By “this place,” he means Tortilla N Taco Factory, otherwise known as TNT, where we sit drinking cold, pulpy agua de piña. Situated in a tiny strip mall in El Cajon, TNT is the latest member of Torres’ group of restaurants serving “street food made with love.” It’s just after 1:00 on a Friday afternoon, and a short line of people stand at the register waiting for their turn to order. Three of the 10 tables are occupied by people hunched over tacos so fat that there’s no way to eat them daintily.

“I tell my guys, ‘If it closes, it’s too small,’” Torres says of the tacos.

We sit at a table in a square of sunlight next to a wall of windows that overlook South Mollison Avenue. An adjacent wall has been collaged from floor to ceiling with old photos, drawings, and newspaper articles printed in both English and Spanish.

Torres received the keys to this 2400-square-foot space (formerly Al Reef, a Mediterranean restaurant) on January 1 of this year and opened TNT on January 22nd.

“I go at a crazy pace,” he says. “I did it the first time [at City Tacos North Park in 2014] and then it just developed into a system. I go all-in. I lose about twenty to thirty pounds each time.”

Although the speed of Torres’ openings far outpaces that of most other restaurants, his economical approach is part of what makes it possible. Where other restaurateurs tend to gut a space and start their design from the ground up, Torres does things a little differently.

“I basically use what’s already there and make it suit my operation and make it suit the community,” he says. “I add a little color and I add a little flare, but at the end of the day, I take what’s there and convert it into what I need it to be.”

The kitchen here at TNT for example, which serves as the central commissary for all the restaurants, was a perfect fit in part because it already had two hoods and plenty of square footage. It also has a second entrance that will soon serve as the retail entrance for the public purchase of fresh, housemade tortillas, masa, salsas, and chicharrón.

The abovementioned Entrepreneur article also lists “Vision,” “Flexibility,” and “Self-Belief” among the traits of successful entrepreneurs, and it’s pretty clear that Torres has these, too. As passionate and driven as the quick pace of his restaurant openings prove him to be, he has also demonstrated high levels of flexibility and patience when it comes to executing his vision. It’s of particular interest to note that the business plan for TNT precedes all the other restaurants in the group. Torres wrote it when he was still at Trattoria Tiramisu (his first restaurant, which he opened with David Chiodo in 2004 and subsequently sold to him in 2014).

“TNT was my original business plan,” he says. “It had aguas frescas. It had masas. It had all these beautiful things that when I opened City Tacos, were not yet feasible. It was impossible to do all that and to try to elevate the taco at the same time.”

So rather than trying to prematurely force his business vision into being, Torres adjusted his timeframe and began to execute the vision one step at a time.  He started by introducing fresh homemade corn tortillas and four unexpected tacos (including one with chorizo and caramelized pineapple and a vegetarian one with chile relleno) at City Tacos in North Park.

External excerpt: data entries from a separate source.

Ti -2.537 -1.467 -1.346
O -13.379 -8.704 -0.873
O -11.125 -7.237 -0.875
O -13.52 -6.019 -0.876
O -6.069 -7.18 -0.751
O -8.501 -6.053 -0.75
O -5.959 -1.669 -0.752
O -8.296 -8.705 -0.688
O -10.788 -4.329 -0.749
O -5.721 -4.34 -0.746
O -8.596 -2.789 -0.748
O -3.529 -2.835 -0.69
O -10.998 -1.641 -0.687

One interstitial Ti atom (Mg16O48Ti17, charge +3, atomic moments summing to 0.9 μB), loosely relaxed in r2SCAN:
81
Lattice="-5.0692 -8.7801 0 -10.1384 0 0 -5.0692 -2.9267 -9.1589" pbc="T T T"
Mg -12.676 -7.319 -9.114
Mg -7.589 -7.331 -9.087
Mg -10.161 -2.938 -9.086
Mg -5.07 -2.909 -9.087
Ti -17.748 -10.244 -8.894
Ti -12.708 -10.242 -8.448
Ti -10.128 -5.886 -8.449
Ti -15.19 -5.829 -8.449
O -9.193 -10.414 -7.671
O -17.096 -8.784 -7.67
O -11.732 -2.758 -7.67
O -14.349 -10.429 -7.594
O -12.045 -8.716 -7.624
O -14.197 -7.167 -7.625
O -9.143 -7.215 -7.594
O -11.782 -6.076 -7.623
O -6.72 -6.062 -7.603
O -14.532 -4.314 -7.593
O -9.496 -4.325 -7.601
O -6.6 -2.789 -7.602
Mg -10.184 -8.798 -6.889
Mg -15.202 -8.738 -6.887
Mg -12.64 -4.42 -6.886
Mg -7.606 -4.392 -6.817
Mg -17.742 -10.247 -6.468
Ti -12.675 -7.318 -6.21
Ti -7.578 -7.263 -6.196
Ti -10.105 -2.981 -6.194
Ti -5.133 -2.936 -6.194
O -10.795 -10.177 -5.368
O -13.69 -8.667 -5.357
O -16.086 -7.517 -5.372
O -10.998 -7.526 -5.358
O -13.333 -5.765 -5.357
O -11.138 -4.264 -5.37
O -16.06 -10.209 -5.324
O -8.477 -8.808 -5.323
O -8.256 -5.795 -5.324
O -6.064 -4.257 -5.327
O -8.491 -3.128 -5.329
O -13.483 -2.941 -5.325
Mg -5.085 -5.858 -4.552
Mg -10.135 -5.843 -4.551
Mg -7.597 -1.478 -4.553
Ti -2.536 -1.462 -4.041
Ti -15.138 -8.765 -3.93
Ti -10.191 -8.732 -3.931
Ti -12.695 -4.459 -3.929
Ti -7.608 -4.392 -3.872
O -11.802 -8.986 -3.097
O -9.461 -7.263 -3.093
O -14.553 -7.242 -3.097
O -11.668 -5.728 -3.098
O -4.194 -4.562 -3.093
O -9.163 -1.355 -3.095
O -6.69 -8.929 -2.981
O -6.61 -5.731 -3.041
O -9.262 -4.584 -3.039
O -11.994 -2.914 -2.982
O -6.944 -2.863 -3.039
O -4.131 -1.33 -2.98
Mg -12.673 -7.318 -2.444
Mg -7.627 -7.305 -2.204
Mg -5.073 -2.953 -2.203
Mg -10.119 -2.919 -2.203
Ti -5.129 -5.856 -1.631
Ti -10.112 -5.809 -1.628
Ti -7.579 -1.515 -1.629
Ti -2.539 -1.466 -1.439
O -13.379 -8.701 -0.863
O -11.125 -7.239 -0.863
O -13.518 -6.017 -0.865
O -8.499 -6.046 -0.755
O -5.727 -4.342 -0.752
O -8.59 -2.792 -0.755
O -8.285 -8.697 -0.697
O -6.058 -7.176 -0.749
O -10.789 -4.342 -0.746
O -3.54 -2.829 -0.698
O -10.992 -1.654 -0.702
O -5.968 -1.663 -0.748

O in place of one Mg atom (Mg15O49Ti16, charge +2), loosely relaxed in r2SCAN:
80
Lattice="-5.0692 -8.7801 0 -10.1384 0 0 -5.0692 -2.9267 -9.1589" pbc="T T T"
Mg -17.715 -7.324 -9.135
O -5.678 -3.228 -9.068
Mg -10.189 -2.926 -9.14
Ti -12.788 -10.061 -8.671
Ti -17.827 -10.293 -8.487
Ti -10.117 -5.856 -8.513
Ti -15.107 -5.915 -8.433
O -6.571 -2.965 -7.978
O -14.295 -10.431 -7.698
O -17.084 -8.729 -7.673
O -12.001 -8.737 -7.687
O -14.189 -7.268 -7.667
O -9.13 -7.19 -7.681
O -11.775 -6.066 -7.674
O -6.674 -6.045 -7.693
O -9.463 -4.331 -7.685
O -11.662 -2.798 -7.653
O -9.231 -10.438 -7.548
O -14.477 -4.435 -7.495
Mg -10.133 -8.78 -6.877
Mg -15.232 -8.819 -6.839
Mg -7.617 -4.484 -6.846
Mg -12.577 -4.41 -6.834
Ti -7.591 -7.364 -6.233
Ti -12.67 -7.329 -6.204
Ti -10.114 -2.931 -6.228
Ti -4.942 -2.92 -6.201
O -8.43 -3.116 -5.453
O -15.826 -10.191 -5.37
O -10.813 -10.204 -5.418
O -13.646 -8.655 -5.365
O -8.588 -8.664 -5.364
O -16.072 -7.522 -5.382
O -10.995 -7.513 -5.388
O -13.298 -5.802 -5.364
O -8.245 -5.816 -5.403
O -11.1 -4.253 -5.356
O -6.046 -4.238 -5.433
O -13.493 -3.108 -5.315
Mg -17.685 -10.216 -4.607
Mg -15.196 -5.845 -4.601
Mg -10.102 -5.843 -4.594
Mg -7.595 -1.484 -4.573
Ti -10.187 -8.723 -3.989
Ti -7.572 -4.386 -3.966
Ti -15.182 -8.768 -3.915
Ti -12.648 -4.351 -3.897
O -11.786 -8.96 -3.111
O -6.727 -8.982 -3.085
O -9.486 -7.251 -3.108
O -14.526 -7.244 -3.084
O -11.667 -5.716 -3.077
O -6.576 -5.712 -3.14
O -9.232 -4.592 -3.126
O -4.169 -4.571 -3.086
O -6.969 -2.868 -3.1
O -4.123 -1.374 -3.116
O -9.144 -1.326 -3.073
O -11.972 -2.835 -3.025
Mg -7.6 -7.289 -2.396
Mg -12.656 -7.311 -2.267
Mg -10.059 -2.954 -2.344
Mg -5.146 -2.966 -2.286
Ti -2.789 -1.418 -1.798
Ti -5.015 -5.851 -1.675
Ti -10.205 -5.809 -1.681
Ti -7.609 -1.401 -1.624
O -8.34 -8.678 -0.874
O -6.184 -7.116 -0.869
O -13.179 -8.675 -0.795
O -11.073 -7.128 -0.8
O -13.55 -6.046 -0.796
O -8.467 -5.968 -0.816
O -5.713 -4.345 -0.819
O -10.792 -4.231 -0.831
O -3.51 -2.794 -0.814
O -8.664 -2.734 -0.762
O -5.944 -1.681 -0.813
O -11.131 -1.388 -0.577
Mg -7.557 -4.306 -0.019

O in place of one Mg atom (Mg15O49Ti16, charge -2), loosely relaxed in r2SCAN:
80
Lattice="-5.0692 -8.7801 0 -10.1384 0 0 -5.0692 -2.9267 -9.1589" pbc="T T T"
Ti -12.61 -10.231 -8.591
Ti -10.137 -5.862 -8.558
Ti -17.797 -10.278 -8.533
Ti -15.175 -5.735 -8.529
O -6.045 -2.638 -8.099
O -14.403 -10.402 -7.731
O -17.05 -8.688 -7.705
O -11.983 -8.713 -7.709
O -14.191 -7.182 -7.708
O -9.139 -7.187 -7.7
O -11.778 -6.043 -7.7
O -6.705 -6.031 -7.694
O -9.491 -4.347 -7.695
O -11.676 -2.824 -7.701
O -9.065 -10.321 -7.468
O -14.468 -4.417 -7.541
O -7.192 -2.739 -7.189
Mg -15.191 -8.759 -6.926
Mg -10.133 -8.75 -6.85
Mg -7.709 -4.568 -6.795
Mg -12.614 -4.393 -6.845
Ti -7.56 -7.38 -6.258
Ti -12.687 -7.321 -6.26
Ti -10.142 -2.872 -6.276
Ti -5.038 -2.926 -6.314
O -15.886 -10.159 -5.4
O -10.772 -10.173 -5.4
O -13.648 -8.68 -5.42
O -8.565 -8.646 -5.375
O -16.051 -7.501 -5.407
O -11.012 -7.498 -5.422
O -8.273 -5.851 -5.393
O -13.317 -5.815 -5.386
O -11.127 -4.261 -5.415
O -6.068 -4.271 -5.41
O -13.553 -3.126 -5.386
O -8.573 -3.145 -5.321
Mg -15.196 -5.832 -4.599
Mg -10.133 -5.85 -4.587
Mg -7.584 -1.487 -4.605
Mg -2.541 -1.474 -4.582
Ti -10.136 -8.794 -3.952
Ti -12.66 -4.381 -3.956
Ti -7.578 -4.377 -3.95
Ti -15.192 -8.779 -3.938
O -6.596 -5.731 -3.159
O -11.797 -8.961 -3.136
O -6.712 -8.962 -3.114
O -9.459 -7.264 -3.129
O -14.516 -7.248 -3.128
O -11.677 -5.734 -3.135
O -9.24 -4.593 -3.111
O -4.177 -4.557 -3.131
O -11.985 -2.859 -3.132
O -6.916 -2.863 -3.13
O -9.139 -1.342 -3.115
O -4.074 -1.337 -3.119
Mg -12.653 -7.302 -2.284
Mg -7.602 -7.304 -2.324
Mg -10.115 -2.951 -2.291
Mg -5.056 -2.912 -2.293
Ti -10.133 -5.855 -1.654
Ti -5.066 -5.855 -1.664
Ti -2.472 -1.469 -1.634
Ti -7.613 -1.409 -1.636
O -11.089 -7.196 -0.858
O -6.15 -7.029 -0.912
O -13.218 -8.693 -0.818
O -8.237 -8.718 -0.8
O -13.536 -6.038 -0.815
O -8.487 -6.036 -0.807
O -10.794 -4.359 -0.839
O -5.736 -4.292 -0.842
O -8.583 -2.795 -0.822
O -3.51 -2.813 -0.835
O -11.042 -1.782 -0.833
O -5.924 -1.637 -0.841
Mg -10.13 -8.763 0
Mg -12.636 -4.389 -0.001
Mg -7.607 -4.381 -0.01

“People looked at our menu and said, ‘Is this guy crazy?’” he says. “And we kinda were.”

The risk paid off. They sold out the first 12 consecutive days after opening.

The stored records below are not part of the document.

Relaxed structures from a DFT study of interstitial O in a stack of orthorhombic Hf0.5Zr0.5O2 between TiN(111) electrodes with 5.6 more O per nm²

They can include metastable forms and reference structures, such as a clean host or a free molecule. Learned potentials proposed many of the starting structures, and made any amorphous part.

A periodic cell (Hf36N60O163Ti80Zr36), relaxed in r2SCAN:
375
Lattice="15.1531 0 0 0 10.5307 0 -0.4786 1.3889 25.1728" pbc="T T T"
Ti 1.73 2.497 0.025
Ti 7.706 2.518 0.013
Ti 4.68 2.566 0.016
Ti 9.194 5.089 0.03
Ti 12.301 5.242 0.015
Ti 1.707 7.778 0.039
Ti 4.662 7.84 0.01
Ti 7.741 7.798 0.003
Ti 10.741 7.814 0.02
Ti 9.2 10.344 0.036
Ti 3.181 10.366 0.045
Ti 3.216 5.122 0.068
N 13.784 0.837 1.05
N 12.26 3.454 0.998
N 1.675 0.771 1.127
N 4.695 0.786 1.118
N 7.707 0.776 1.126
N 10.727 0.771 1.095
N 0.193 3.437 1.072
N 6.202 3.432 1.113
N 1.659 6.03 1.113
N 7.71 6.042 1.119
N 10.756 6.016 1.07
N 4.7 6.07 1.139
N 13.791 6.086 1.115
N 0.143 8.702 1.069
N 6.209 8.693 1.106
N 12.282 8.719 1.078
N 3.198 3.399 1.166
N 9.199 3.374 1.159
N 9.229 8.639 1.154
N 3.185 8.662 1.169
Ti 12.287 1.691 2.249
Ti 13.8 4.315 2.243
Ti 0.13 1.665 2.274
Ti 3.171 1.662 2.303
Ti 6.206 1.673 2.305
Ti 9.235 1.651 2.298
Ti 1.672 4.295 2.292
Ti 4.709 4.288 2.33
Ti 7.7 4.28 2.32
Ti 10.736 4.276 2.27
Ti 0.127 6.94 2.292
Ti 3.2 6.94 2.321
Ti 6.207 6.937 2.303
Ti 9.239 6.924 2.299
Ti 12.284 6.95 2.292
Ti 4.696 9.549 2.319
Ti 7.716 9.548 2.319
Ti 1.675 9.565 2.293
Ti 10.743 9.557 2.281
Ti 13.786 9.6 2.259
N 1.656 2.55 3.533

Later, at Tostadas, he introduced aguas frescas. At IB Street Tacos, he introduced simple sides, like chiles toreados [grilled serrano chilies] and cebollitas [grilled green onions]. City Tacos La Mesa incorporates a little bit of all of it.

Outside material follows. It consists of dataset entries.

Relaxed structures from a DFT study of P at the coincidence interface of Mo(110) with β-Si3N4(0001)

They can include metastable forms and reference structures, such as a clean host or a free molecule. Learned potentials proposed many of the starting structures, and made any amorphous part.

A periodic cell (127 Mo and 1 P atoms), relaxed in r2SCAN:
128
Lattice="12.6031 0 0 0 12.6031 0 0 0 12.6031" pbc="T T T"
P 0.001 0.001 0
Mo 3.138 0 0.001
Mo 6.301 0.001 0
Mo -0.001 3.136 0
Mo 3.148 3.149 -0.001
Mo 9.453 3.15 0
Mo 6.3 3.151 0
Mo 0 6.302 0
Mo 3.15 6.302 -0.001
Mo 6.301 6.302 0
Mo 9.452 6.302 0
Mo 0 9.468 -0.001
Mo 3.15 9.454 -0.001
Mo 6.302 9.453 -0.001
Mo 9.454 9.455 0
Mo 1.568 1.569 1.569
Mo 4.724 1.576 1.575
Mo 7.876 1.576 1.575
Mo 11.033 1.572 1.57
Mo 1.574 4.726 1.573
Mo 4.723 4.725 1.575
Mo 7.879 4.724 1.574
Mo 11.028 4.726 1.574
Mo 1.574 7.878 1.574
Mo 4.723 7.88 1.575
Mo 7.879 7.881 1.574
Mo 11.027 7.879 1.575
Mo 1.571 11.035 1.568
Mo 4.726 11.03 1.573
Mo 7.877 11.029 1.574
Mo 11.032 11.034 1.571
Mo -0.001 0.001 3.138
Mo 3.148 0.001 3.15
Mo 6.3 0.001 3.149
Mo 9.453 0.001 3.148
Mo -0.001 3.15 3.148
Mo 3.145 3.147 3.145
Mo 6.301 3.15 3.149
Mo 9.456 3.147 3.146
Mo 0 6.302 3.15
Mo 3.148 6.303 3.148
Mo 9.455 6.303 3.148
Mo 0 9.455 3.148
Mo 3.145 9.458 3.145
Mo 6.301 9.455 3.147
Mo 9.457 9.459 3.146
Mo 6.301 6.303 3.153
Mo 1.574 1.576 4.725
Mo 4.723 1.576 4.723
Mo 7.879 1.576 4.723
Mo 11.028 1.576 4.725
Mo 1.574 4.724 4.723
Mo 4.726 4.728 4.726
Mo 7.875 4.728 4.726
Mo 11.027 4.725 4.723
Mo 1.575 7.881 4.723
Mo 4.726 7.877 4.726
Mo 7.877 7.878 4.726
Mo 11.028 7.88 4.723
Mo 1.574 11.028 4.726
Mo 4.723 11.028 4.723
Mo 7.879 11.03 4.723
Mo 11.028 11.029 4.726
Mo 0 0.001 6.301
Mo 3.149 0 6.302
Mo 6.301 0.001 6.301
Mo 9.453 0.001 6.3
Mo 3.148 3.149 6.301
Mo 9.454 3.149 6.301
Mo 0 3.151 6.301
Mo 6.301 3.155 6.302
Mo 0 6.302 6.301
Mo 3.154 6.302 6.301
Mo 6.301 6.302 6.301
Mo 9.449 6.302 6.301
Mo 6.302 9.449 6.301
Mo 0 9.453 6.301
Mo 3.148 9.455 6.301
Mo 9.454 9.455 6.301
Mo 1.574 1.575 7.877
Mo 4.723 1.575 7.879
Mo 7.879 1.576 7.88
Mo 11.028 1.575 7.877
Mo 1.574 4.724 7.88
Mo 4.726 4.726 7.877
Mo 7.876 4.727 7.876
Mo 11.027 4.723 7.879
Mo 1.575 7.879 7.88
Mo 4.728 7.876 7.876
Mo 7.877 7.876 7.876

And now TNT, the original business plan, has come to life here in this little strip mall in El Cajon. It’s a bright and airy place where fat tacos are served along with sweet and refreshing aguas frescas. Flour tortillas and masas are made in the back, distributed to the whole group of restaurants, and served fresh every day. It is, in the truest sense, a dream come true.

Torres leans back in his chair with an air of satisfaction.

“The next step is infusing flavor into our homemade flour tortillas. Like chiles, pesto, spinach,” he says. “When you combine that with incredible toppings, you’ll have flavor profiles all over the place.”

We can’t wait.

And hey, because Torres is so quick to get things done, we may not have to.